* [TASK GOAL]
Copy out the entries below in full and exactly.

Dataset entries:
:::::
{"formula": "In6Se3Te2S", "sg": "Cm, No. 8", "case": "two-dimensional structure, N = 2 layers", "xc": "PBEsol+D3", "calculated Eg^dir [eV]": 0.996}
{"formula": "CoSi2", "case": "(111) film, about 12 Å thick, with V for the outermost Si", "xc": "PBE", "work function Φ [eV]": 3.33}
{"formula": "Bi4S3Te3", "sg": "C2/m", "case": "sheet, 2 layers", "xc": "LDA", "energy of cleavage [J/m2]": 0.23}
{"formula": "Si2CGe", "sg": "P3m1, No. 156", "case": "Bi substitutional on Ge, 1 in every 9 substituted", "xc": "r2SCAN", "remark": "doubtful: it includes the strain energy of another functional's geometry", "ΔE_sub [eV]": 3.08}
{"formula": "Na2LiCo3O6", "sg": "C2/m, No. 12", "xc": "PBE", "E_form [eV per atom]": -1.37}
{"formula": "YSi2TaO8", "sg": "I-4, No. 82", "case": "neutral Si vacancy (site 1 of 2), 24-atom supercell, referenced to the pure elements", "xc": "PBEsol", "defect formation enthalpy ΔHf [eV]": 13.84}
{"formula": "NiAs-type PtSb", "sg": "P63/mmc", "case": "(10-10) surface, 14.6 Å film", "xc": "vdW-DF-C09", "remark": "doubtful: it includes the strain energy of another functional's geometry", "surface energy σ [J/m2]": 0.97}
{"formula": "SnGeSi6O16", "sg": "C2, No. 5", "case": "neutral O vacancy (site 3 of 8), calculated in a cell of 24 atoms", "xc": "r2SCAN", "mean outward NN displacement Δr around the defect [Å]": -0.275, "maximum host-atom displacement [Å]": 0.919}
{"formula": "Co3NiSi4(100)", "sg": "P2_1, No. 4", "case": "film thickness 8.9 Å", "xc": "r2SCAN", "work function Φ [eV]": 4.87}
{"formula": "Pb5SeTe4(11-20)", "sg": "R-3m, No. 166", "case": "film thickness 4.5 Å", "xc": "r²SCAN+rVV10", "E_vac − E_CBM [eV]": 3.51}
{"formula": "SnGeO4", "sg": "P2_12_12, No. 18", "xc": "SevenNet-l3i5 (machine-learned potential)", "E_form [eV per atom]": -1.55}
{"formula": "Pd2GeSi", "sg": "P2_1, No. 4", "xc": "PBEsol", "cell volume per atom [Å³/atom]": 14.9}
{"formula": "SrZrAs2", "sg": "R-3m, No. 166", "case": "neutral Zr vacancy, calculated in a cell of 28 atoms", "xc": "PBEsol", "D(E) averaged from about 0.4 eV below to about 0.4 eV above EF [states/eV per atom]": 0.417}
{"formula": "In2GaSb3(11-20)", "sg": "P3m1, No. 156", "case": "film thickness 9.0 Å", "xc": "RPBE+D3", "calculated band gap [eV]": 0.80}
{"formula": "MgPb4SnS6(110)", "sg": "P2/m, No. 10", "case": "film thickness 10.8 Å", "xc": "PBEsol", "calculated Eg^dir [eV]": 0.627}
{"formula": "In2Se5", "case": "two-dimensional structure", "xc": "PBEsol", "E_vac − E_CBM [eV]": 4.22}
{"formula": "InGa2AlP4", "sg": "C2, No. 5", "xc": "GFN1-xTB (tight binding)", "cell volume per atom [Å³/atom]": 22.8}
{"formula": "YCrO3", "sg": "Pnma", "case": "(100) surface, 11.0 Å film", "xc": "PBEsol", "remark": "not the ground state", "magnetic moment per atom [μ_B/atom]": 0.60}
{"formula": "HfVO4(100)", "sg": "P-42_1m, No. 113", "case": "film thickness 9.3 Å", "xc": "WC", "remark": "doubtful: it includes the strain energy of another functional's geometry", "surface energy σ [J/m2]": 0.99}
{"formula": "hexagonal Gd2O3(0001)", "case": "film thickness 11.7 Å", "xc": "PBEsol", "average nearest-neighbor distance [Å]": 2.300, "slab thickness between the outermost nuclei [Å]": 10.01, "separation of the closest pair of atoms [Å]": 2.229}
{"formula": "Mg2Zn2Br3Cl5", "sg": "P1", "xc": "LDA", "mixing enthalpy with respect to C2/m MgZnCl4 and C2/m MgZnBr4 [meV per atom]": 9.138}
{"formula": "CsKH2", "sg": "R-3m, No. 166", "xc": "r2SCAN", "calculated max. energy gap near EF [eV]": 2.846, "calculated E_gap (HOMO-LUMO) [eV]": 2.846}
{"formula": "2H-WSSe", "case": "two-dimensional structure, N = 3 layers", "xc": "vdW-DF-cx", "calculated band gap [eV]": 0.52, "expt.": "WSSe (P3m1): optical gap = 1.9 eV (film, 1 layer, 0 K, photoluminescence)"}
{"formula": "HgIn", "case": "(11-20) film, about 7 Å thick, with Pb for the outermost Hg", "xc": "PBE", "average nearest-neighbor distance [Å]": 3.052, "vertical distance between the top and bottom atoms [Å]": 5.774, "first-neighbor distance from a substitutional site to the film's host atoms [Å]": 3.107}
{"formula": "Al3In", "sg": "R-3m, No. 166", "case": "Sn substitutional on In, biaxial ε∥ = -1.5% on (111), doping level 1/9", "xc": "r²SCAN+rVV10", "D(E) averaged from about 0.4 eV below to about 0.4 eV above EF [states/eV per atom]": 0.395}
{"formula": "w-AlN(10-10)", "case": "film thickness 8.1 Å", "xc": "PBEsol", "remark": "doubtful: it includes the strain energy of another functional's geometry", "surface energy σ [J/m2]": 2.25}
{"formula": "Hf4Al2CN", "sg": "P-3m1, No. 164", "xc": "PBE", "D(E) averaged from about 0.2 eV below to about 0.2 eV above EF [states/eV per atom]": 0.358}
{"formula": "Sn3Hf3S6Te5Se", "sg": "P31m, No. 157", "xc": "PBE+D3(BJ)", "D(E) averaged from about 0.4 eV below to about 0.4 eV above EF [states/eV per atom]": 0.210, "mixing enthalpy with respect to P3m1 SnHfS2Se2 and P3m1 SnHfS2Te2 [meV per atom]": 3.825}
{"formula": "Ta2NbSi6", "sg": "C222, No. 21", "xc": "WC", "D(E) averaged from about 0.4 eV below to about 0.4 eV above EF [states/eV per atom]": 0.308}
{"formula": "H2Al2SO3", "case": "neutral S vacancy in a sheet, 32-atom cell", "xc": "HSE06@PBE", "calculated max. energy gap near EF [eV]": 4.000, "calculated E_gap (HOMO-LUMO) [eV]": 4.000}
{"formula": "Mo2STe3", "sg": "P3m1, No. 156", "case": "neutral Mo vacancy (next to 6 Te), 24-atom supercell, referenced to the pure elements", "xc": "MACE-MPA-0 (machine-learned potential)", "remark": "doubtful: it includes the strain energy of another functional's geometry", "defect formation enthalpy ΔHf [eV]": 1.96}
{"formula": "Ta2O5(010)", "sg": "Cmmm, No. 65", "case": "film thickness 19.5 Å", "xc": "r2SCAN", "ionization energy [eV]": 5.87}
:::::
* [RESULT OF THE TASK]
{"formula": "In6Se3Te2S", "sg": "Cm, No. 8", "case": "two-dimensional structure, N = 2 layers", "xc": "PBEsol+D3", "calculated Eg^dir [eV]": 0.996}
{"formula": "CoSi2", "case": "(111) film, about 12 Å thick, with V for the outermost Si", "xc": "PBE", "work function Φ [eV]": 3.33}
{"formula": "Bi4S3Te3", "sg": "C2/m", "case": "sheet, 2 layers", "xc": "LDA", "energy of cleavage [J/m2]": 0.23}
{"formula": "Si2CGe", "sg": "P3m1, No. 156", "case": "Bi substitutional on Ge, 1 in every 9 substituted", "xc": "r2SCAN", "remark": "doubtful: it includes the strain energy of another functional's geometry", "ΔE_sub [eV]": 3.08}
{"formula": "Na2LiCo3O6", "sg": "C2/m, No. 12", "xc": "PBE", "E_form [eV per atom]": -1.37}
{"formula": "YSi2TaO8", "sg": "I-4, No. 82", "case": "neutral Si vacancy (site 1 of 2), 24-atom supercell, referenced to the pure elements", "xc": "PBEsol", "defect formation enthalpy ΔHf [eV]": 13.84}
{"formula": "NiAs-type PtSb", "sg": "P63/mmc", "case": "(10-10) surface, 14.6 Å film", "xc": "vdW-DF-C09", "remark": "doubtful: it includes the strain energy of another functional's geometry", "surface energy σ [J/m2]": 0.97}
{"formula": "SnGeSi6O16", "sg": "C2, No. 5", "case": "neutral O vacancy (site 3 of 8), calculated in a cell of 24 atoms", "xc": "r2SCAN", "mean outward NN displacement Δr around the defect [Å]": -0.275, "maximum host-atom displacement [Å]": 0.919}
{"formula": "Co3NiSi4(100)", "sg": "P2_1, No. 4", "case": "film thickness 8.9 Å", "xc": "r2SCAN", "work function Φ [eV]": 4.87}
{"formula": "Pb5SeTe4(11-20)", "sg": "R-3m, No. 166", "case": "film thickness 4.5 Å", "xc": "r²SCAN+rVV10", "E_vac − E_CBM [eV]": 3.51}
{"formula": "SnGeO4", "sg": "P2_12_12, No. 18", "xc": "SevenNet-l3i5 (machine-learned potential)", "E_form [eV per atom]": -1.55}
{"formula": "Pd2GeSi", "sg": "P2_1, No. 4", "xc": "PBEsol", "cell volume per atom [Å³/atom]": 14.9}
{"formula": "SrZrAs2", "sg": "R-3m, No. 166", "case": "neutral Zr vacancy, calculated in a cell of 28 atoms", "xc": "PBEsol", "D(E) averaged from about 0.4 eV below to about 0.4 eV above EF [states/eV per atom]": 0.417}
{"formula": "In2GaSb3(11-20)", "sg": "P3m1, No. 156", "case": "film thickness 9.0 Å", "xc": "RPBE+D3", "calculated band gap [eV]": 0.80}
{"formula": "MgPb4SnS6(110)", "sg": "P2/m, No. 10", "case": "film thickness 10.8 Å", "xc": "PBEsol", "calculated Eg^dir [eV]": 0.627}
{"formula": "In2Se5", "case": "two-dimensional structure", "xc": "PBEsol", "E_vac − E_CBM [eV]": 4.22}
{"formula": "InGa2AlP4", "sg": "C2, No. 5", "xc": "GFN1-xTB (tight binding)", "cell volume per atom [Å³/atom]": 22.8}
{"formula": "YCrO3", "sg": "Pnma", "case": "(100) surface, 11.0 Å film", "xc": "PBEsol", "remark": "not the ground state", "magnetic moment per atom [μ_B/atom]": 0.60}
{"formula": "HfVO4(100)", "sg": "P-42_1m, No. 113", "case": "film thickness 9.3 Å", "xc": "WC", "remark": "doubtful: it includes the strain energy of another functional's geometry", "surface energy σ [J/m2]": 0.99}
{"formula": "hexagonal Gd2O3(0001)", "case": "film thickness 11.7 Å", "xc": "PBEsol", "average nearest-neighbor distance [Å]": 2.300, "slab thickness between the outermost nuclei [Å]": 10.01, "separation of the closest pair of atoms [Å]": 2.229}
{"formula": "Mg2Zn2Br3Cl5", "sg": "P1", "xc": "LDA", "mixing enthalpy with respect to C2/m MgZnCl4 and C2/m MgZnBr4 [meV per atom]": 9.138}
{"formula": "CsKH2", "sg": "R-3m, No. 166", "xc": "r2SCAN", "calculated max. energy gap near EF [eV]": 2.846, "calculated E_gap (HOMO-LUMO) [eV]": 2.846}
{"formula": "2H-WSSe", "case": "two-dimensional structure, N = 3 layers", "xc": "vdW-DF-cx", "calculated band gap [eV]": 0.52, "expt.": "WSSe (P3m1): optical gap = 1.9 eV (film, 1 layer, 0 K, photoluminescence)"}
{"formula": "HgIn", "case": "(11-20) film, about 7 Å thick, with Pb for the outermost Hg", "xc": "PBE", "average nearest-neighbor distance [Å]": 3.052, "vertical distance between the top and bottom atoms [Å]": 5.774, "first-neighbor distance from a substitutional site to the film's host atoms [Å]": 3.107}
{"formula": "Al3In", "sg": "R-3m, No. 166", "case": "Sn substitutional on In, biaxial ε∥ = -1.5% on (111), doping level 1/9", "xc": "r²SCAN+rVV10", "D(E) averaged from about 0.4 eV below to about 0.4 eV above EF [states/eV per atom]": 0.395}
{"formula": "w-AlN(10-10)", "case": "film thickness 8.1 Å", "xc": "PBEsol", "remark": "doubtful: it includes the strain energy of another functional's geometry", "surface energy σ [J/m2]": 2.25}
{"formula": "Hf4Al2CN", "sg": "P-3m1, No. 164", "xc": "PBE", "D(E) averaged from about 0.2 eV below to about 0.2 eV above EF [states/eV per atom]": 0.358}
{"formula": "Sn3Hf3S6Te5Se", "sg": "P31m, No. 157", "xc": "PBE+D3(BJ)", "D(E) averaged from about 0.4 eV below to about 0.4 eV above EF [states/eV per atom]": 0.210, "mixing enthalpy with respect to P3m1 SnHfS2Se2 and P3m1 SnHfS2Te2 [meV per atom]": 3.825}
{"formula": "Ta2NbSi6", "sg": "C222, No. 21", "xc": "WC", "D(E) averaged from about 0.4 eV below to about 0.4 eV above EF [states/eV per atom]": 0.308}
{"formula": "H2Al2SO3", "case": "neutral S vacancy in a sheet, 32-atom cell", "xc": "HSE06@PBE", "calculated max. energy gap near EF [eV]": 4.000, "calculated E_gap (HOMO-LUMO) [eV]": 4.000}
{"formula": "Mo2STe3", "sg": "P3m1, No. 156", "case": "neutral Mo vacancy (next to 6 Te), 24-atom supercell, referenced to the pure elements", "xc": "MACE-MPA-0 (machine-learned potential)", "remark": "doubtful: it includes the strain energy of another functional's geometry", "defect formation enthalpy ΔHf [eV]": 1.96}
{"formula": "Ta2O5(010)", "sg": "Cmmm, No. 65", "case": "film thickness 19.5 Å", "xc": "r2SCAN", "ionization energy [eV]": 5.87}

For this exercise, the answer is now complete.